Communications and IT minister Kapil Sibal has reiterated his frequent charge that India's Supreme Court is at fault for forcing the resale of 2G telecom spectrum when the market was not ripe, and thus leading to lower realisations for the government in the November 2013 spectrum auction.
 
"Till some time back, telecom was the golden goose, which laid golden eggs. The Supreme Court ensured that the golden goose will never lay a golden egg again at least for a little while," Sibal said in an address at the annual general meeting of the Confederation of Indian Industries.
 
The Supreme Court had in February 2012 cancelled 122 telecom licences awarded in 2008 under the then telecom minister Andimuthu Raja on the ground that they were given arbitrarily, causing a huge loss to the exchequer.
 
Once again criticising the Comptroller and Auditor General of India for its estimate of a loss of Rs1,76,000 crore due to the mis-sale of spectrum, he said no one has benefited by the headline-grabbing activism of the CAG.
 
"Consumer tariffs have gone up.
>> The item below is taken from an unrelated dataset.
Simulation summary

According to LC-ωPBE-D3(BJ)/SMD//B3LYP-D4, Zr–O scission by 2 HF(aq) in the Zr(OH)3-OZr(OH)3 cluster representing ZrO2 (explicit solvation by 3 extra waters, 1 molar etchant in preassociated form, bond from metal to entering group formed first) (remark: this method missed its lab check; the change with temperature is unreliable; the metal has fewer neighbors than in many solids, so may react far more easily than its film; the metal may hold too few waters; ωB97M-V's barriers on metals are below measured ones; forms with a further bridge, which can be much lower, were left out) has a log10 k (Eyring, per bond, k in s⁻¹, 80 °C, 1 M preassociated etchant) of 5.0. According to r2SCAN+rVV10 on r2SCAN geometries, an interstitial In atom in borosilicate glass with a B:Si ratio of 4:15 (ensemble mean over amorphous models, lowest-energy site in each) (remark: not checked against measurements; the glass is a bond-switching model) has a (+/0) thermodynamic transition level above the valence band edge of 4.69 eV. According to ωB97M-V/SMD//B3LYP-D4, the first intermediate in the aqueous cleavage of the Ge-Ge bond of GeH2(GeH3)-GeH3 (a cluster model of germanium) by NH3 (3 further explicit waters, etchant at 1 mol/L, direct path with no adduct; at this point: with the bond broken and a new group on the center) has a q_IAO(central Ge) of 0.61 e, a net atomic charge of the leaving Ge from IAO population analysis of -0.41 e and a Wiberg bond index of the newly formed Ge–N bond of 0.68. At the DD-PBE0 on HSE06 geometries level, the (v_{Al}–Cl_{O}) defect complex in α-alumina (charge -1, spin 1/2, about C1 symmetry, nucleus: Al with 6 O at 1.82 to 1.99 Å, 1.93 Å from the atom with the most spin) (remark: the isotropic part lacks core polarization) shows an isotropic hyperfine parameter a for ²⁷Al of -22.9 MHz and a ²⁷Al dipolar hyperfine coupling b (A∥ = a_iso + 2b) of 1.16 MHz. At the ωB97M-V//ωB97X-D3(BJ) level, gaseous SiH2(NCO) (name: dihydrido(isocyanato)silicon) shows a Si 3p character of the vertically ionized orbital of 63 %, a Si 3s character of the vertically ionized orbital of 12 %, a H 1s character of the vertically ionized orbital of 7 %, a N 2p character of the vertically ionized orbital of 7 %, an O 2p character of the vertically ionized orbital of 5 % and an RMS radius of the orbital vacated by vertical ionization of 1.8 Å. According to RPBE//rev-vdW-DF2, the surface dissociation step CH3N(CH3)CH2C* + * → CH3N(CH3)CHC* + H* on Al/Ni-terminated NiAl(110) has an activation energy from the adsorbed reactant of 0.95 eV. According to r2SCAN meta-GGA, the (101) twin in MnP-type NiSi (remark: not checked against measurements; a lower structure may exist) has a work of separation of the interface of 3.50 J m-2. According to transition-state theory on PBEsol with r2SCAN+rVV10's prefactor, a single Ti adatom on Ta(110) (remark: the same calculation in r2SCAN+rVV10 missed its lab check on barriers; functionals disagree on its spin) has an adatom hop rate per path along the easy diffusion direction at 25 °C of 2.2e+07 s⁻¹, an adatom hop rate per path along the easy diffusion direction at 100 °C of 2.2e+08 s⁻¹, an adatom hop rate per path along the easy diffusion direction at 250 °C of 3e+09 s⁻¹ and an adatom hop rate per path along the easy diffusion direction at 400 °C of 1.3e+10 s⁻¹.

So, the consumer has not benefited. The sector is under a debt of Rs2,50,000 crore. So the sector has not benefited. The government has got Rs1,000 crore (from fresh 2G auctions). So the government has not benefited. I would like to know who has benefited from this," he said.
 
Sibal went so far as to admit that decision-making in the government has slowed down due to a fear of court action, and a senior cabinet minister like him fears signing papers.
 
"I personally, sitting in that chair, fear signing something because I do not know what is going to happen in courts five years from now. This has happened since 2010; and CAG and the most independent media in the world has led to all this," Sibal said.
 
Sibal also blamed the courts for making it difficult for systems in the country to function in the matter of economic policy making.
 
"If courts were to involve themselves in economic policy and determine the future course of any particular sector in the economy, we are in dire trouble because courts do not have the experience, nor do they have the means to learn from experience," he said.